» **WORK INSTRUCTION**:
Retype each line of the listing below, word for word.

» **DATA EXTRACT**:
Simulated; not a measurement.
{"formula": "C11H5N3O4", "space_group": "P-1", "property": "band gap", "method": {"name": "HSE06, without phonons or spin–orbit coupling, but for the values that name the coupling", "program": "dft", "known_error": ""}, "notes": ["Coordinates of k are in the reciprocal axes of the conventional cell."], "structure": {"cell": {"a": 7.028, "b": 8.338, "c": 9.265, "alpha": 85.69, "beta": 67.25, "gamma": 80.73}, "sites": [["C", "2i", 0.0522, 0.0971, 0.1475], ["C", "2i", 0.0525, 0.2198, 0.0291], ["C", "2i", 0.0614, 0.4245, 0.7748], ["C", "2i", 0.0841, 0.0613, 0.6173], ["C", "2i", 0.1045, 0.9214, 0.7108], ["C", "2i", 0.1274, 0.6074, 0.1095], ["C", "2i", 0.1366, 0.7082, 0.9836], ["C", "2i", 0.1961, 0.4538, 0.2962], ["C", "2i", 0.2405, 0.2565, 0.9103], ["C", "2i", 0.2498, 0.3571, 0.7812], ["C", "2i", 0.2874, 0.8073, 0.6439], ["H", "2i", 0.1881, 0.0051, 0.1222], ["H", "2i", 0.2244, 0.5206, 0.3811], ["H", "2i", 0.2569, 0.3255, 0.2936], ["H", "2i", 0.285, 0.7374, 0.9017], ["H", "2i", 0.3969, 0.3807, 0.6925], ["O", "2i", 0.0255, 0.5272, 0.6669], ["O", "2i", 0.2871, 0.5252, 0.1424], ["O", "2i", 0.4066, 0.8265, 0.2019], ["O", "2i", 0.4451, 0.1627, 0.0513], ["N", "2i", 0.0665, 0.1763, 0.5429], ["N", "2i", 0.4353, 0.7137, 0.5886], ["N", "2i", 0.4392, 0.1928, 0.9204]], "relaxed_in": "r²SCAN+rVV10", "starting_structure": "a measured one from the Crystallography Open Database"}, "values": {"band_gap_eV": 2.37, "gap_type": "indirect, but nearly direct", "valence_top_at": "zone-boundary point k = (0.5, 0, 0)", "conduction_bottom_at": "zone-boundary point k = (0, 0.5, 0.5)", "least_direct_gap_eV": 2.4, "least_direct_gap_at": "zone-boundary point k = (0, 0.5, 0.5)", "band_gap_with_spin_orbit_eV": 2.37}, "ground_state": {"method": "r²SCAN+rVV10", "program": "dft", "energy_above_hull_meV_per_atom": 509, "band_gap_eV": 1.66, "magnetic_order": "none"}, "notes_on_the_results": {"notes": ["Spin–orbit coupling doesn't change the gap in r²SCAN on this structure, and so is taken not to change HSE06's.", "The remaining notes are on the crystal's structure and ground state.", "Its volume ends 6% smaller and its cell's b ends 6% shorter than in the measured structure from which it began. The calculation leaves out thermal and zero-point expansion."]}, "run_times": {"this_property": ["HSE06 single point with band energies (46 atoms, 24 k-points, bands at 5 k-points): 33 s on 32 vCPUs (Intel Xeon).", "r²SCAN single point, 2 runs (46 atoms): 11 s (24 k-points) and 25 s (90 k-points) on 16 vCPUs (Intel Xeon).", "r²SCAN single point with band energies, 3 runs (46 atoms, 24 k-points): from 17 s (bands at 15 k-points) to 26 s (bands at 117 k-points) on 16 vCPUs (Intel Xeon), summing to 66 s.", "r²SCAN+SOC single point with band energies (46 atoms, 24 k-points, with a search for the band edges over many further k-points): 29 s on 16 vCPUs (Intel Xeon).", "Together these used 53 vCPU-minutes.", "Of these, the runs added for a study of the band edges with spin–orbit coupling (methods run: r²SCAN, r²SCAN+SOC) used 35 vCPU-minutes.", "A calculation may also rest on runs that weren't added for it."]}}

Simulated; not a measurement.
{"formula": "RhIr2Pt", "space_group": "R3m", "property": "Mössbauer parameters", "of": {"nucleus": "193Ir"}, "method": {"name": "r²SCAN", "program": "our DFT code", "known_error": "In our tests its isomer shifts missed 7 measured ones by 0.12 mm/s on average, of a range of 2.5, but none was in an alloy."}, "notes": ["The parameters are for atoms at rest. They are calculated with harder PAW data than usual. Velocities are for the γ ray of 73 keV. The splitting has the sign of eQVzz, for the ground level's tabulated quadrupole moment Q of +751 mb (Stone, IAEA, INDC(NDS)-0833, 2021). A site's number counts its element's sites in the structure's order.", "The isomer shift is against Ir metal, from the density at the nucleus by a straight line that is fitted to the measured shifts of 7 sites. So few sites make the known error itself unsure, and five of them are complex ions, which we calculated in salts of our own choice. We have compared this nucleus's splitting with measurement in only one oxide, where they agreed.", "Spin–orbit coupling is left out, which can move the gradients at and beside Ir and Pt. In our tests it moved some heavy elements' by next to nothing, and Bi's in Bi₂Se₃ by over half.", "In our repeats, our DFT code's and VASP's largest splittings of this nucleus differed by over a quarter in 8 of 34 crystals."], "structure": {"cell": {"a": 2.727, "c": 26.754}, "sites": [["Rh", "3a", 0, 0, 0], ["Ir", "3a", 0, 0, 0.2522], ["Ir", "3a", 0, 0, 0.5044], ["Pt", "3a", 0, 0, 0.7519]], "relaxed_in": "r²SCAN", "starting_structure": "a calculated one from the Alexandria database"}, "values": {"sites": {"Ir1": {"isomer_shift_mm_per_s": 0.26}, "Ir2": {"isomer_shift_mm_per_s": -0.09}}, "mean_isomer_shift_mm_per_s": 0.08}, "ground_state": {"method": "r²SCAN", "program": "our DFT code", "energy_above_hull_meV_per_atom": 29, "magnetic_order": "none"}, "notes_on_the_results": {"notes": ["By Löwdin's projections, Ir1's d orbitals hold 7.81 electrons, and dxy + dx²−y² − (dxz + dyz)/2 − dz² is +0.05, with z along the axis of Vzz; Ir2's d orbitals hold 7.87 electrons, and dxy + dx²−y² − (dxz + dyz)/2 − dz² is −0.01, with z along the axis of Vzz. These counts move charge from anions to cations, so they compare only between sites with like neighbours, and to about 0.03 electron. A positive imbalance makes Vzz more positive, but uneven p orbitals, which aren't counted, often outweigh it."]}, "run_times": {"this_property": ["Our DFT code, r²SCAN single point with electric field gradients (4 atoms, 21,296 k-points, 800 eV cutoff): 1.9 min on 16 vCPUs (AMD EPYC).", "Our DFT code, r²SCAN single point with electric field gradients (4 atoms, 6,912 k-points, 800 eV cutoff): 4.8 min on 4 vCPUs (Intel Xeon).", "Our DFT code, r²SCAN single point (4 atoms, 3,456 k-points): 28 s on 4 vCPUs (AMD EPYC).", "Together these used 52 vCPU-minutes."]}}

» **EXERCISE RESULT**:
Simulated; not a measurement.
{"formula": "C11H5N3O4", "space_group": "P-1", "property": "band gap", "method": {"name": "HSE06, without phonons or spin–orbit coupling, but for the values that name the coupling", "program": "dft", "known_error": ""}, "notes": ["Coordinates of k are in the reciprocal axes of the conventional cell."], "structure": {"cell": {"a": 7.028, "b": 8.338, "c": 9.265, "alpha": 85.69, "beta": 67.25, "gamma": 80.73}, "sites": [["C", "2i", 0.0522, 0.0971, 0.1475], ["C", "2i", 0.0525, 0.2198, 0.0291], ["C", "2i", 0.0614, 0.4245, 0.7748], ["C", "2i", 0.0841, 0.0613, 0.6173], ["C", "2i", 0.1045, 0.9214, 0.7108], ["C", "2i", 0.1274, 0.6074, 0.1095], ["C", "2i", 0.1366, 0.7082, 0.9836], ["C", "2i", 0.1961, 0.4538, 0.2962], ["C", "2i", 0.2405, 0.2565, 0.9103], ["C", "2i", 0.2498, 0.3571, 0.7812], ["C", "2i", 0.2874, 0.8073, 0.6439], ["H", "2i", 0.1881, 0.0051, 0.1222], ["H", "2i", 0.2244, 0.5206, 0.3811], ["H", "2i", 0.2569, 0.3255, 0.2936], ["H", "2i", 0.285, 0.7374, 0.9017], ["H", "2i", 0.3969, 0.3807, 0.6925], ["O", "2i", 0.0255, 0.5272, 0.6669], ["O", "2i", 0.2871, 0.5252, 0.1424], ["O", "2i", 0.4066, 0.8265, 0.2019], ["O", "2i", 0.4451, 0.1627, 0.0513], ["N", "2i", 0.0665, 0.1763, 0.5429], ["N", "2i", 0.4353, 0.7137, 0.5886], ["N", "2i", 0.4392, 0.1928, 0.9204]], "relaxed_in": "r²SCAN+rVV10", "starting_structure": "a measured one from the Crystallography Open Database"}, "values": {"band_gap_eV": 2.37, "gap_type": "indirect, but nearly direct", "valence_top_at": "zone-boundary point k = (0.5, 0, 0)", "conduction_bottom_at": "zone-boundary point k = (0, 0.5, 0.5)", "least_direct_gap_eV": 2.4, "least_direct_gap_at": "zone-boundary point k = (0, 0.5, 0.5)", "band_gap_with_spin_orbit_eV": 2.37}, "ground_state": {"method": "r²SCAN+rVV10", "program": "dft", "energy_above_hull_meV_per_atom": 509, "band_gap_eV": 1.66, "magnetic_order": "none"}, "notes_on_the_results": {"notes": ["Spin–orbit coupling doesn't change the gap in r²SCAN on this structure, and so is taken not to change HSE06's.", "The remaining notes are on the crystal's structure and ground state.", "Its volume ends 6% smaller and its cell's b ends 6% shorter than in the measured structure from which it began. The calculation leaves out thermal and zero-point expansion."]}, "run_times": {"this_property": ["HSE06 single point with band energies (46 atoms, 24 k-points, bands at 5 k-points): 33 s on 32 vCPUs (Intel Xeon).", "r²SCAN single point, 2 runs (46 atoms): 11 s (24 k-points) and 25 s (90 k-points) on 16 vCPUs (Intel Xeon).", "r²SCAN single point with band energies, 3 runs (46 atoms, 24 k-points): from 17 s (bands at 15 k-points) to 26 s (bands at 117 k-points) on 16 vCPUs (Intel Xeon), summing to 66 s.", "r²SCAN+SOC single point with band energies (46 atoms, 24 k-points, with a search for the band edges over many further k-points): 29 s on 16 vCPUs (Intel Xeon).", "Together these used 53 vCPU-minutes.", "Of these, the runs added for a study of the band edges with spin–orbit coupling (methods run: r²SCAN, r²SCAN+SOC) used 35 vCPU-minutes.", "A calculation may also rest on runs that weren't added for it."]}}

Simulated; not a measurement.
{"formula": "RhIr2Pt", "space_group": "R3m", "property": "Mössbauer parameters", "of": {"nucleus": "193Ir"}, "method": {"name": "r²SCAN", "program": "our DFT code", "known_error": "In our tests its isomer shifts missed 7 measured ones by 0.12 mm/s on average, of a range of 2.5, but none was in an alloy."}, "notes": ["The parameters are for atoms at rest. They are calculated with harder PAW data than usual. Velocities are for the γ ray of 73 keV. The splitting has the sign of eQVzz, for the ground level's tabulated quadrupole moment Q of +751 mb (Stone, IAEA, INDC(NDS)-0833, 2021). A site's number counts its element's sites in the structure's order.", "The isomer shift is against Ir metal, from the density at the nucleus by a straight line that is fitted to the measured shifts of 7 sites. So few sites make the known error itself unsure, and five of them are complex ions, which we calculated in salts of our own choice. We have compared this nucleus's splitting with measurement in only one oxide, where they agreed.", "Spin–orbit coupling is left out, which can move the gradients at and beside Ir and Pt. In our tests it moved some heavy elements' by next to nothing, and Bi's in Bi₂Se₃ by over half.", "In our repeats, our DFT code's and VASP's largest splittings of this nucleus differed by over a quarter in 8 of 34 crystals."], "structure": {"cell": {"a": 2.727, "c": 26.754}, "sites": [["Rh", "3a", 0, 0, 0], ["Ir", "3a", 0, 0, 0.2522], ["Ir", "3a", 0, 0, 0.5044], ["Pt", "3a", 0, 0, 0.7519]], "relaxed_in": "r²SCAN", "starting_structure": "a calculated one from the Alexandria database"}, "values": {"sites": {"Ir1": {"isomer_shift_mm_per_s": 0.26}, "Ir2": {"isomer_shift_mm_per_s": -0.09}}, "mean_isomer_shift_mm_per_s": 0.08}, "ground_state": {"method": "r²SCAN", "program": "our DFT code", "energy_above_hull_meV_per_atom": 29, "magnetic_order": "none"}, "notes_on_the_results": {"notes": ["By Löwdin's projections, Ir1's d orbitals hold 7.81 electrons, and dxy + dx²−y² − (dxz + dyz)/2 − dz² is +0.05, with z along the axis of Vzz; Ir2's d orbitals hold 7.87 electrons, and dxy + dx²−y² − (dxz + dyz)/2 − dz² is −0.01, with z along the axis of Vzz. These counts move charge from anions to cations, so they compare only between sites with like neighbours, and to about 0.03 electron. A positive imbalance makes Vzz more positive, but uneven p orbitals, which aren't counted, often outweigh it."]}, "run_times": {"this_property": ["Our DFT code, r²SCAN single point with electric field gradients (4 atoms, 21,296 k-points, 800 eV cutoff): 1.9 min on 16 vCPUs (AMD EPYC).", "Our DFT code, r²SCAN single point with electric field gradients (4 atoms, 6,912 k-points, 800 eV cutoff): 4.8 min on 4 vCPUs (Intel Xeon).", "Our DFT code, r²SCAN single point (4 atoms, 3,456 k-points): 28 s on 4 vCPUs (AMD EPYC).", "Together these used 52 vCPU-minutes."]}}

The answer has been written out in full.